|
The nodes of computer clusters such as our Victoria-Falls cluster
are often multi-core and each core may support multiple threads. This
suggests a two-layer approach when programming new codes or adapting
existing ones. To optimally exploit the distributed-memory structure
of the cluster while at the same time keeping each shared-memory node
busy, a combined MPI-OpenMP programming approach may be taken.
Here we present sample-code that implements two-layered
master-slaves models that use MPI to communicate between a master node
and multiple slave nodes, while additionally allocating work
dynamically within the nodes using OpenMP. The current version of the
code is written in C. In this example, the workload consists of the
prime factorization of integers.
In all of these models, the master MPI process M bundles basic
jobs into job groups and sends these to the slave processes S for
execution. When any slave process runs out of work it sends a message
to M to obtain more work. Each of the slave processes further spawns a
number of OpenMP threads to help with working through the job
groups. This is done in a dynamic manner, i.e. slave-threads work on
one job from the current job group at a time and acquire more when
they are done. When they run out of jobs in the group, one of them
asks the master for another group through MPI.
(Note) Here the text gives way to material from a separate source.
0.1333, 0.535], ["Ti", 0.942, 0.4942, 0.8213], ["Ti", 0.0338, 0.8411, 0.9067], ["Ti", 0.734, 0.6886, 0.7005], ["N", 0.9688, 0.5163, 0.5007], ["N", 0.6969, 0.7487, 0.8808], ["O", 0.1966, 0.8061, 0.6307], ["N", 0.2282, 0.4089, 0.9483], ["O", 0.2348, 0.1783, 0.8825], ["N", 0.8574, 0.8891, 0.7989], ["Ti", 0.5586, 0.864, 0.8693], ["Ti", 0.132, 0.5128, 0.9162], ["O", 0.3708, 0.6437, 0.6438], ["N", 0.0725, 0.9896, 0.4981], ["N", 0.0688, 0.7493, 0.5457], ["N", 0.3261, 0.2973, 0.6052], ["O", 0.6091, 0.1257, 0.9871], ["Ti", 0.269, 0.0293, 0.8564], ["Ti", 0.9237, 0.7613, 0.759], ["O", 0.4721, 0.9021, 0.6375], ["O", 0.7397, 0.0404, 0.6579], ["N", 0.8406, 0.6466, 0.8014], ["O", 0.3554, 0.8459, 0.7477], ["Ti", 0.0594, 0.5791, 0.5529], ["Ti", 0.9703, 0.26, 0.8874], ["Ti", 0.1427, 0.1696, 0.7233], ["O", 0.5581, 0.9922, 0.727], ["O", 0.9764, 0.9077, 0.6579], ["Ti", 0.6812, 0.5409, 0.7906], ["O", 0.451, 0.183, 0.7711], ["N", 0.6789, 0.6798, 0.6418], ["O", 0.5969, 0.414, 0.6451], ["Ti", 0.3338, 0.5291, 0.6949], ["O", 0.7844, 0.9931, 0.9593], ["O", 0.3846, 0.3607, 0.6945], ["Ti", 0.8737, 0.9919, 0.6906], ["Ti", 0.6829, 0.9294, 0.7651], ["O", 0.2848, 0.0189, 0.796], ["O", 0.1993, 0.3024, 0.7612], ["O", 0.147, 0.5288, 0.6939], ["Ti", 0.0083, 0.1056, 0.5426], ["O", 0.9649, 0.8044, 0.959], ["O", 0.9662, 0.3965, 0.7654], ["O", 0.086, 0.5674, 0.7971], ["O", 0.3839, 0.8796, 0.9862], ["N", 0.0424, 0.2288, 0.9434], ["Ti", 0.9548, 0.8551, 0.5235], ["O", 0.3508, 0.3509, 0.4564], ["N", 0.3106, 0.5212, 0.7538], ["N", 0.729, 0.5133, 0.7283], ["Ti", 0.685, 0.3461, 0.8711], ["N", 0.5454, 0.3965, 0.7681], ["O", 0.9118, 0.6495, 0.7059], ["O", 0.0063, 0.9714, 0.5773], ["N", 0.2915, 0.0898, 0.7053]]}, "definitions": "The barrier for holes is the channel's valence edge less the insulator's, and that for electrons is the insulator's conduction edge less the channel's. By our own rule, the glass's valence edge passes over one filled level for every 20 anions, which in oxides usually puts it 0.2 to 0.7 eV under the highest, and with nitrogen can put it further. Its conduction edge passes over up to as many empty levels that are spread over fewer than ten atoms.", "notes_on_the_results": {"why_null": "Most of this design's stacks have no gap, so charge can cross their interfaces and pin the line-up. The mean barriers are left null, as are those of each stack with no gap."}, "run_times": ["r²SCAN and HSE06 on the channel's crystal in our DFT code (8 atoms): 26 s on 16 vCPUs (Intel Xeon).", "melt, quench and vibrations of the glass with PET-MAD, 6 runs (107 atoms): 1,959 to 2,448 s each on 4 vCPUs (AMD EPYC).", "r²SCAN relaxation of the glass in our DFT code, 6 runs (107 atoms): 174 to 356 s each on 16 vCPUs (AMD EPYC).", "levels of the glass in our DFT code, once with HSE06 and twice with dielectric-dependent PBE0, 6 runs (107 atoms): 289 to 565 s each on 16 vCPUs (AMD EPYC).", "melt and quench of the insulator on the channel with PET-MAD, 10 runs (225 atoms): 580 to 1,264 s each on 16 vCPUs (AMD EPYC, Intel Xeon).", "r²SCAN relaxation of the stack in our DFT code, 10 runs (225 atoms): 143 to 339 s each on 16 vCPUs (AMD EPYC, Intel Xeon)."]}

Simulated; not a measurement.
{"formula": "Fe5Si", "space_group": "P4/mmm", "property": "orbital make-up of the electronic states", "method": {"name": "r²SCAN, with Löwdin's projections of the states", "program": "our DFT code", "known_error": "In our tests on 61 crystals, our DFT code and VASP agreed within 0.05 eV on a centre and 1 point on a share nine times in ten, but another choice of orbitals often changes a share by 10 to 60% of itself, and typically moves a centre by 0.1 eV, or by 0.3 for an early metal's d and 0.7 for a metal's p."}, "notes": ["Our DFT code projects the states on free atoms' orbitals, made orthogonal by Löwdin's method, and our own script averages over energy, so counts and shares are approximate.", "A shell's centre is the mean energy of the middle 80% of its filled states, over all its element's atoms, and its marks are the means around their 10% and 90% points. Its count includes its share of the bonds, so a formally empty shell has one too.", "Energies are from the Fermi level, and states are counted down to −12 eV, or −17 for Si 3p. A shell may have gaps between its marks, so its centre is a mean and needn't be a level. Weight in a distant band can pull a mark far out, and the centre too.", "Densities of states are of both spins, and are converged to about 5%, except beside narrow peaks and in dips. Those at the Fermi level are averaged over about 0.1 eV, so beside a steep edge they take in its tail.", "The rest of the states lies in shells that aren't named, such as most elements' outer s, or in no orbital, as between the atoms. Most metals' empty p shells aren't projected on, so their neighbours' counts and shares take in part of that weight.", "The remaining notes are on the crystal's structure and ground state.", "r²SCAN puts the magnetic metals Cr, Fe and Co too low in energy beside many of their compounds, so one that has been made can seem unstable, most of all where that element is among its competing phases.", "r²SCAN can give a metal moments that are too large, or that the real one lacks, and can choose the wrong order."], "caution": "The crystal's structure or ground state is in some doubt; see the notes after the results.", "values": {"filled_shells": {"Fe 3d": {"electrons_per_atom": 6.8, "centre_eV": -2.61, "lower_mark_eV": -4.8, "upper_mark_eV": -0.9}, "Si 3p": {"electrons_per_atom": 3.1, "centre_eV": -4.99, "lower_mark_eV": -8.5, "upper_mark_eV": -1.6}}, "states_at_the_fermi_level_per_eV_per_atom": 0.48, "mean_states_per_eV_per_atom_in_ranges_from_the_fermi_level": {"−1.5 to 0 eV": 1.0, "−0.3 to 0 eV": 0.47, "0 to 0.3 eV": 0.5, "0 to 1.5 eV": 0.58}, "shares_at_the_fermi_level_percent": {"Fe 3d": 79, "Si 3p": 6, "the rest": 15}, "states_at_the_fermi_level_per_eV_per_atom_of_its_element": {"Fe 3d": 0.45, "Si 3p": 0.18}}, "structure": {"cell": {"a": 2.952, "c": 7.942}, "sites": [["Fe", "1a", 0, 0, 0], ["Fe", "2g", 0, 0, 0.3433], ["Fe", "2h", 0.5, 0.5, 0.1739], ["Si", "1d", 0.5, 0.5, 0.5]], "relaxed_in": "r²SCAN", "starting_structure": "a calculated one from the Alexandria database"}, "ground_state": {"method": "r²SCAN", "program": "our DFT code", "energy_above_hull_meV_per_atom": 55, "magnetic_order": "ferromagnetic", "kind_of_order_is_decided_in_this_method": false}, "notes_on_the_results": {"notes": ["Within 1.5 eV of the Fermi level the density of states, per eV and atom and averaged over about 0.1 eV, is highest (1.83) at −1.45 eV. It stays above half of that from −2.98 to −0.83 eV, which reaches beyond those 1.5 eV. Within 1.5 eV of the Fermi level it is lowest (0.41) at +0.85 eV.", "The remaining notes are on the crystal's structure and ground state.", "Another structure of this formula, one from Alexandria in space group P-3m1, lies 54 meV per atom below the crystal.", "The magnetic order is undecided, since the lowest states are too close to rank with confidence."]}, "run_times": {"this_property": ["Our DFT code, r²SCAN single point with density of states (6 atoms, 720 k-points, 4,356-point k-mesh for the density of states, spin-polarised): 23 s on 16 vCPUs (AMD EPYC)."]}}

Six different model variations were implemented:
- In the simplest version of the model (Plan 1 in the code), the
slaves ask for more work from outside the local parallel OpenMP region
when all the work is completed. The work itself is of course done
inside of the parallel region. The master runs in serial mode, i.e. it
does not involve any OpenMP directives.
- This (Plan 2 in the code) is a similar approach, but here the
master is also multithreaded. Only the main thread of M communicates
via MPI with the slaves S. The other master-threads do additional
pre-allocated work.
- Here (Plan 5 in the code), both master and slaves are
multithreaded and work from inside the OMP region. The main
threads of the slaves S communicate with the main thread of M anytime
they run out of work, not waiting for the others. The OpenMP threads
on the master M do pre-allocated work.
- This (Plan 6 in the code) is the same same as the previous one,
but the threads on the master may ask for work dynamically through
OpenMP from the main thread.
- This model (Plan 11 in the code) is similar to the previous two,
but any of the S threads can ask for new work from the main
thread on M when they run out. All others continue to execute jobs
from the previous or the new job group. Work for the other threads on
the master is pre-allocated.
- This (Plan 12 in the code) is the same as the previous one, but
the work for the master-threads is dynamically allocated.
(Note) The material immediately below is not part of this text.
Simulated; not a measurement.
{"film": "Ir", "face": "Ir(111)", "precursor": "Ir(CH2CHCH2)3", "co_reactants": ["O3", "H2"], "about": "A calculated cycle of thermal atomic layer deposition (ALD), in growth on one face of the film itself, so it says nothing of nucleation on another material. Its values are calculated, and use a measurement only where they say so. The precursor and the process may never have been tried, and volatility wasn't calculated. * marks an adsorbed species, (g) a gas and (s) a solid. Formulas show which atoms are joined, and no multiple bonds.", "caveat": "In rev-vdW-DF2's tests of this slab with Cl, CO and an adatom, a finer k-mesh than the energies' moved an energy of adsorption by up to 0.02 eV (1.0%), a wider cell (where the site was the same) by 0.05 eV (2.3%), and more held layers by 0.06 eV (2.9%), where the percentages are of those energies' mean size.", "series": ["Thermal ALD on Ir(111) with O3 and then H2, in which the metal's precursor changes", "Thermal ALD on Ir(111) from Ir(CH2CHCH2)3, in which the co-reactant changes", "Thermal ALD from Ir(CH2CHCH2)3 and O3 and then H2, in which the film or its face changes"], "conditions": "Ir(CH2CHCH2)3 at 10 Pa for 2 s, then O3 at 100 Pa for 10 s, then H2 at 100 Pa for 10 s, each followed by 5 s in vacuum.", "method": {"slab": "The slab was cut from the crystal at rev-vdW-DF2's lattice (a = 3.859 Å), and is 11.1 Å thick, with its lowest 67% of atoms held.", "dft": "Plane-wave PAW DFT in our DFT code. Each adsorbed fragment and each step was calculated alone on a slab about 11 to 14 Å wide. Learned potentials proposed poses and paths, and rev-vdW-DF2 gave the structures and the adsorbates' harmonic vibrations. r²SCAN+rVV10, optB88-vdW and RPBE are single points on those. optB88-vdW is close kin to rev-vdW-DF2, so their agreement shows little. RPBE has no dispersion, and can leave a molecule unbound on those structures, which acts as a false barrier to its landing, so its kinetics means little for bulky precursors.", "network": "The steps were listed by rule: the loss of each ligand, the scissions of small fragments, chosen transfers of H and of ligands, and the ways to volatile products. A step outside that list may be faster. A metal complex or silane that any of our cycles doses is taken only in the pose in which it lands, even where a step makes it on the face. Some have a form that is lower by 0.2 to about 2 eV, so such a step can be far too slow. A larger ligand breaks down only by the one or two routes that a rough search with the learned potential PET-MAD found easiest, and takes H in one order. That choice matters: for one Ru precursor, adding other cycles' carbon fragments cut the growth 7 to 600 times, and the precursor's own deposition thousands of times.", "rates": "Harmonic transition-state theory, on the adsorbates' own modes less a saddle's lowest, with those under 50 cm⁻¹ raised to that, and ideal gases with their full entropy. There's no tunnelling, and equivalent paths count once. Diffusion and a molecule's landing in its adsorbed state are assumed to have no barrier. An atom joins or leaves a solid, with no barrier, as a bare adatom. On a flat face a lone one usually lies well above the solid, so the last ligand may leave more easily at a real step or island. A metal atom can also do so with one of the face's O, as at a kink, and in a further run with one halogen. Either can give etching, which may or may not be real. Where DFT's layers of a compound film's own elements, or of Al or Zn, gather into islands, atoms also pass straight between those and the solids, which can speed etching as well as growth, though a step's values are a lone adatom's. Other atoms first have to leave theirs.", "simulation": "Our own mean-field rate equations, with 15 sites a nm² and nothing fitted to measurements, ran from the clean face until the cycles repeated, or for 20 to 100 cycles. A longer run, or shorter time steps, can change an outcome, even one that isn't marked as still changing. By-products never return, one with a metal, Si or B but no C or H leaves no faster than its vapour pressure in that functional allows (where it isn't also a reactant, and the calculated solids and 100 Pa of O2 can make it up; RPBE's is often many powers of ten above the others', and can give false etching), and the face keeps its structure. In a cycle, residues stay on top and block the face, and a solid that their chemical potentials favour is only noted. The precursor was also run by itself, on the steps that all its cycles on this face share, and once more with its metal's carbides, nitrides, oxides and phosphides free to grow and one atomic layer of the film within reach. Any carbon of its own can also become graphite, with no barrier, in a third such run, and in no other. No other solid has a surface of its own, so the model can miss the growth of an oxide that ends a real window.", "crowding": "A fragment's binding weakens as in DFT's layers of it, or of one with the same two or more atoms other than H, and steeply beyond the densest, which a small cell can make too sharp for a large ligand. Any other, and NH3, is raised by the layer's spreading pressure times its van der Waals footprint, and if it's volatile by at most its binding. A gas with a calculated vapour pressure counts as volatile above 1e-4 Pa, a sharp switch that can itself set an onset. A metal complex's saddle is raised as its reactants are, and any other by the mean of its two sides. There are no hydrogen bonds between unlike species, so NH3 and H2O are hindered too much. In 267 of our rev-vdW-DF2 calculations of a fragment or a saddle in a layer of another, made after this rule was chosen, the mean rise was 0.60 eV, and 0.93 eV by this rule, whose mean error was 0.45 eV (68% of the rises' mean size). 67% of those layers were of O, H, NH or Cp, and 89% on pure metals. A full layer can jam, since a step's products need their whole size in it, which can give a false lack of growth. Growth can be very sensitive to those sizes: making one residue 7% smaller cut one cycle's a hundredfold, and giving fragments that differ only in H their own sizes, in place of one, moved some onsets by over 200 K, in several functionals alike. The model also assumes that H crowds only H, that bare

Note that the MPI communication in these models has to be protected by
a critical region to prevent a race condition on shared
communication resources and messages. Therefore any communication
event is between one thread on the master and one thread on the slave,
albeit a potentially different one each time. MPI communication
between different threads on the same process does not take place.
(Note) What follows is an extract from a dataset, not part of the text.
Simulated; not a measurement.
{"reaction": "[Cu(H₂O)₄]⁺ + CH₃S⁻ ⇌ [Cu(CH₃S)(H₂O)₂] + 2 H₂O", "what": "Binding of CH₃S⁻, to give Cu(I) with 1 × methanethiolate, at a net charge of 0", "ligand": {"name": "methanethiolate", "as_a_neutral_molecule": "CH₄S", "SMILES_without_its_movable_protons,_and_with_its_donors_numbered": "C[S-:1]"}, "about": "An equilibrium in water at 25 °C and infinite dilution, of the sort that decides what wet etches, cleans and polishes dissolve and keep in solution. A complex here has one central atom, and is given in its lowest form found, with whatever number of bound waters that has. Ions and ligands are crossed to fill series, so many of these species would really precipitate, polymerise or react further, or form too slowly to be seen, and none of that is considered.", "series": ["Binding of CH₃S⁻, to give M(I) with 1 × methanethiolate, at a net charge of 0", "Binding of L, with a charge of −1, to give Cu(I) with 1 × L, at a net charge of 0", "Binding of CH₃S⁻, to give Cu(I) with n × methanethiolate, at a net charge of +1 − n"], "method": {"solvent": "There are two models of the water, both inside a continuum. The fuller one gives each solute 12 explicit outer waters, beyond any that are bound to its centre. The other has no outer waters. The continuum has no hydrogen bonds, and hydrates small or highly charged ions too weakly, so without outer waters a reaction that neutralises charge is often too favourable by many powers of ten.", "structures": "The learned potential OrbMol-v2, with a cheap continuum and corrections from DFT, searched the number of bound waters, the donors, the protons' places, the shape and the conformation. The lowest forms were then relaxed in B3LYP-D4 by PySCF, in C-PCM water with SMD's radii, with def2-SVP on H to F, def2-TZVP on heavier atoms (less the main groups' f functions), and diffuse functions on N, chalcogens and halogens. They were ranked by their free energy in ωB97M-V, the main method, less 8 kJ/mol for each bound water, which is our estimate of its gain from outer waters. The lowest was given outer waters, as were any close second and any likely form with one or two more bound waters, which may last only among outer ones. The lowest of those was then taken, by that method and the potential's vibrations. It's used in every method. The model with no outer waters uses the form from which that cluster was begun, which needn't be its own lowest. Except under its clusters, a species is described below as it is with no outer waters.", "outer_waters": "The learned potential searched about 250 arrangements of the outer waters on that form, and B3LYP-D4 relaxed the whole of the likeliest cluster in which the solute keeps its protons and ligands. Its vibrations are from one-sided differences of DFT's forces, less the potential's estimate of their anharmonic error. A solute X has the chemical potential of X(H₂O)₁₂, less that of (H₂O)₁₂ at a twelfth of the liquid's concentration. One minimum so stands for the liquid's many arrangements. The solute's conformation isn't searched again among the waters, so it may keep an inner hydrogen bond that they would really open. A free ligand, or an ion with only water's ligands, has the mean of up to three independent searches. Any CCSD(T) value with outer waters is ωB97M-V's, plus what CCSD(T) changes in the reaction without them, in which each proton is for this counted as H₃O⁺ less H₂O. There is none if a species has another form among the waters.", "free_energies": "All methods share the terms for nuclear motion: a rigid rotor with B3LYP-D4's unscaled harmonic vibrations, from differences of its forces, with Grimme's free-rotor entropy for modes under about 100 cm⁻¹. Small imaginary wavenumbers, which waters' nearly free turns often give, count as real. The terms include the spin's multiplicity and the symmetry number, which for a complex and its clusters is that of its donors on the nearest ideal polyhedron, halved if it's chiral and its ligand isn't. A linear complex has the whole molecule's, if that is larger. Other forms, conformers and orbital degeneracy aren't counted. Solutes are at 1 mol/L, and water is the pure liquid.", "energies": "Final energies are single points by PySCF, in the def2-TZVPD basis with density fitting, in SMD's continuum of water at 25 °C, with SMD18's radii for Br and I and at least 2 Å for each metal. Elements past Kr have def2's scalar-relativistic core potentials, and there is no other relativity, no spin–orbit coupling and no counterpoise correction. The second continuum is C-PCM, with 1.2 times the van der Waals radii (1.32 Å for H, and at least 2.4 Å for metals) and no surface tensions. The values in a vacuum are on the same structures. There most ions with two or more negative charges don't bind their last electrons, which only the basis holds in. CCSD(T) is a composite estimate of its basis limit in a vacuum, with ωB97M-V's solvation energy added: Hartree–Fock in quadruple zeta, MP2's correlation extrapolated from triple and quadruple zeta (both by PySCF), and Psi4's DLPNO-CCSD(T) less its local MP2 in triple zeta, with its normal cut-offs, but for a tight one on pairs and looser ones on triples. The bases are jun-cc-pV(n+d)Z for H, B to F and Al to Cl, cc-pwCVnZ for the d block, and aug-cc-pwCVnZ less its highest diffuse shell for the heavier p block, with core potentials from Cu on. The d block's outer cores and the heavier p block's d shells are correlated, and other cores are frozen. On 14 small reactions of ours, the local approximation was 0.014 eV (0.6% of their mean size) from canonical CCSD(T) on average, and at most 0.04 eV (3%), and bound every complex a little too weakly.", "water": "With outer waters, a water molecule's chemical potential is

The sample code can be downloaded by clicking
here. It includes source code, an input file, and a script for
running it on our systems. Alterations to the script may be
necessary. The code works through all six model variations and reports
success or failure. We make this available to our users (and anyone
else) under the condition that using parts of the code will be
acknowledged. We hope that this code supplies you with a framework to
adapt for your own programs, particularly if you plan to deploy them
on a cluster with multi-core/multi-threaded nodes.
|